The above quote shows up in several Al Capone bios, and was paraphrased in the film of The Untouchables. But the exact source of the quote seems to be a mystery – as does the exact quote itself: whether he said “silver tray,” “silver platter” or “silver salver” varies every time the quote comes up.
One bio pinpoints the date Capone gave the quote as around December 20, 1927, when Capone was in Chicago after a disastrous trip to L.A. when he was ordered to get out of town. Back in town, he served eight hours in Joliet for carrying a concealed weapon. He spoke to reporters a lot during that brief stay before heading to Miami, but I can’t find a paper or contemporary account with that particular quote. It would be more in line with the kind of stuff he was saying at the conference he gave a couple of weeks earlier, just before heading to California in the first place (the Trib‘s headline was ‘YOU CAN ALL GO THIRSTY’ IS BIG-HEARTED AL’S ADIEU.
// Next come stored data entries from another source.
DFT (r2SCAN) predicts that tetragonal CoH<sub>5</sub>Mg<sub>2</sub> has a mean atomic volume of 8.0 Å³/atom. r2SCAN+rVV10 predicts that PdB2S4O16 (space group P-1) has a specific isochoric heat capacity c<sub>v</sub> at T = 298 K of 0.642 J g⁻¹ K⁻¹. DFT (r2SCAN) predicts that NbO<sub>12</sub>P<sub>4</sub> (space group No. 15) has a √⟨u²⟩ per Cartesian component for Nb at 298 K of 0.074 Å, a √⟨u²⟩ per Cartesian component for P at 298 K of 0.082 Å and a √⟨u²⟩ per Cartesian component for O at 298 K of 0.113 Å. r2SCAN + spin-orbit coupling predicts that hole transport in ZrAl<sub>8</sub>C<sub>7</sub> (zirconium aluminum carbide) (space group No. 166) (remark: The undoped crystal's own electrons and holes change the coefficient by 10 μV/K or more up to 10²⁰ per cm³ at 300 K, up to 10²¹ at 600 K and up to 10²¹ at 900 K, and the second set's often at heavier doping and lower temperature too. Those values, of which some even have their sign reversed, hang on the overlap, and on giving electrons and holes the same relaxation time. r2SCAN can close a real gap. HSE06 gives these bands a gap of 0.30 eV) has a Seebeck coefficient at 600 K and a carrier concentration of 1e+18 cm⁻³ of -67 μV/K, a Seebeck coefficient at 600 K and a carrier concentration of 1e+19 cm⁻³ of -65 μV/K, a Seebeck coefficient at 600 K and a carrier concentration of 1e+20 cm⁻³ of -48 μV/K and a Seebeck coefficient at 600 K and a carrier concentration of 1e+21 cm⁻³ of 91 μV/K.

According to DFT (PBE), Si_P in cristobalite-like BPO4 (1 in 5) has a substitution energy of 1.2 eV.
At the r2SCAN meta-GGA level, F_O in pyrite-type HAlO2 (1 in 16) shows a substitution energy of 3.2 eV.
At the r²SCAN+rVV10 level, P_Se (2-fold site) in Sb2Se3 (space group Pnma, No. 62) (1 in 24) (remark: doubtful: it includes the strain energy of another functional's geometry) shows a substitution energy of 1.7 eV.
At the DFT (PBE) level, Bi_Se (site 1 of 3) in a sheet of PdTa2S3Se3 (1 in 9) shows a substitution energy of 1.4 eV.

With r2SCAN meta-GGA, we obtain for Si<sub>5</sub>Ge<sub>7</sub> (space group C2) an electron effective mass m* of 0.18 m₀.
With PBE+D3, we obtain for NaGe<sub>3</sub>P<sub>3</sub> (space group Pmc2<sub>1</sub>) (-2% biaxial strain in the (001) plane) an electron effective mass m* of 0.38 m₀.
With DFT (PBEsol), we obtain for orthorhombic magnesium silicon nitride (-1% biaxial strain in the (100) plane) an electron effective mass m* of 0.36 m₀.
With DFT-LDA, we obtain for monoclinic RbK₅Cl₆ (space group C2/m) ((100) biaxial strain, ε = +2.25%) an electron effective mass m* of 0.43 m₀.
{"compound": "gas-phase dissociative electron attachment e⁻ + MeNH2 → NHMe⁻ + H", "system": "parent molecule: methylamine", "method": "CCSD(T)//ωB97X-D3(BJ)", "remark": "not checked against measurements", "thermochemical threshold energy at 0 K [eV]": 3.77}
{"compound": "NH3 on Pt(111)", "system": "cell cross-section 1.29 nm^2", "method": "optB88-vdW//rev-vdW-DF2", "mean adsorption energy per adsorbate (negative if bound) (0.8 per nm²) [eV]": -1.17, "mean adsorption energy per adsorbate (negative if bound) (3.1 per nm²) [eV]": -0.91, "mean adsorption energy per adsorbate (negative if bound) (4.7 per nm²) [eV]": -0.71}
{"compound": "TiCl4-adsorbed hydroxylated bixbyite Y2O3 (111) surface, 3.1 bridging OH groups/nm²", "system": "0.52 intact molecules per nm²", "method": "ωB97M-V//r2SCAN+rVV10", "remark": "not checked against measurements; at best metastable, as a reacted form is lower in r2SCAN+rVV10", "adsorption energy (negative if bound) [eV]": -3.45}
{"compound": "tetragonal Ca2Pd3Sb4", "space_group": "I4/mmm, No. 139", "system": "geometry optimized at the r²SCAN level", "method": "LAK", "product ρλ of resistivity and mean free path (constant mean free path, along a) [×10⁻¹⁶ Ω m²]": 14.3, "product ρλ of resistivity and mean free path (constant mean free path, along c) [×10⁻¹⁶ Ω m²]": 101, "product ρλ of resistivity and mean free path (constant mean free path, from the conductivity's mean over directions) [×10⁻¹⁶ Ω m²]": 20.0}
{"compound": "monoclinic ordered Ga0.125Al0.875N", "space_group": "Cm, No. 8", "system": "Mg_Al center, ordered alloy, Wyckoff position 2a, coordinated by 4 N at an average distance of 1.90 Å", "method": "DD-RSH-CAM", "distance from the Mg atom to its nearest neighbour, N (charge 0) [Å]": 1.99, "displacement of the Mg atom from the lattice site (charge 0) [Å]": 0.14, "distance from the Mg atom to its nearest neighbour, N (charge -1) [Å]": 2.02, "displacement of the Mg atom from the lattice site (charge -1) [Å]": 0.01}
{"compound": "Rh(CH3C(CH2)CH3)Cl2 adsorbed on Al/Rh-terminated RhAl(110)", "method": "rev-vdW-DF2", "remark": "some starts fell apart, so it may be short-lived", "net Bader charge on the adsorbate [e]": -1.29, "work function change on adsorption (one adsorbate per 1.01 nm²) [eV]": -0.69, "highest harmonic wavenumber of the adsorbate [cm-1]": 3109}
{"compound": "amorphous indium gallium zinc oxide with an atomic ratio of In:Ga:Zn = 4:1:1", "system": "Ga atom (bonded to 5 O; 3.67 Å from the defect) at interstitial H (charge +1; as a hydroxyl; nearest metals Ga at 2.5 Å, In at 2.5 Å, In at 2.5 Å, Zn at 2.7 Å and In at 3.3 Å)", "method": "r2SCAN", "remark": "not checked against measurements; a learned potential made the glass; without the cell's charged background, about 0.2 eV higher per unit of positive charge; with the core hole its sign may differ", "initial-state Ga 1s binding-energy shift (relative to its element's mean in the defect-free film) [eV]": -0.04, "initial-state Ga 1s binding-energy shift (relative to the same atom without the defect) [eV]": 0.06}
{"compound": "gaseous SrCl", "system": "name: strontium monochloride", "method": "ωB97X-D3(BJ)", "Sr-Cl distance [Å]": 2.563}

For a while I thought it was one of those Capone quotes that was made up years later (like “You can get further with a kind word and a gun than you can with a kind word,”) but most of it (minus the first sentence and using “silver salver”) turns up at the head of an editorial about Capone in the Christmas, 1927 issue of the Milwaukee Journal.
Anyone out there have a better source?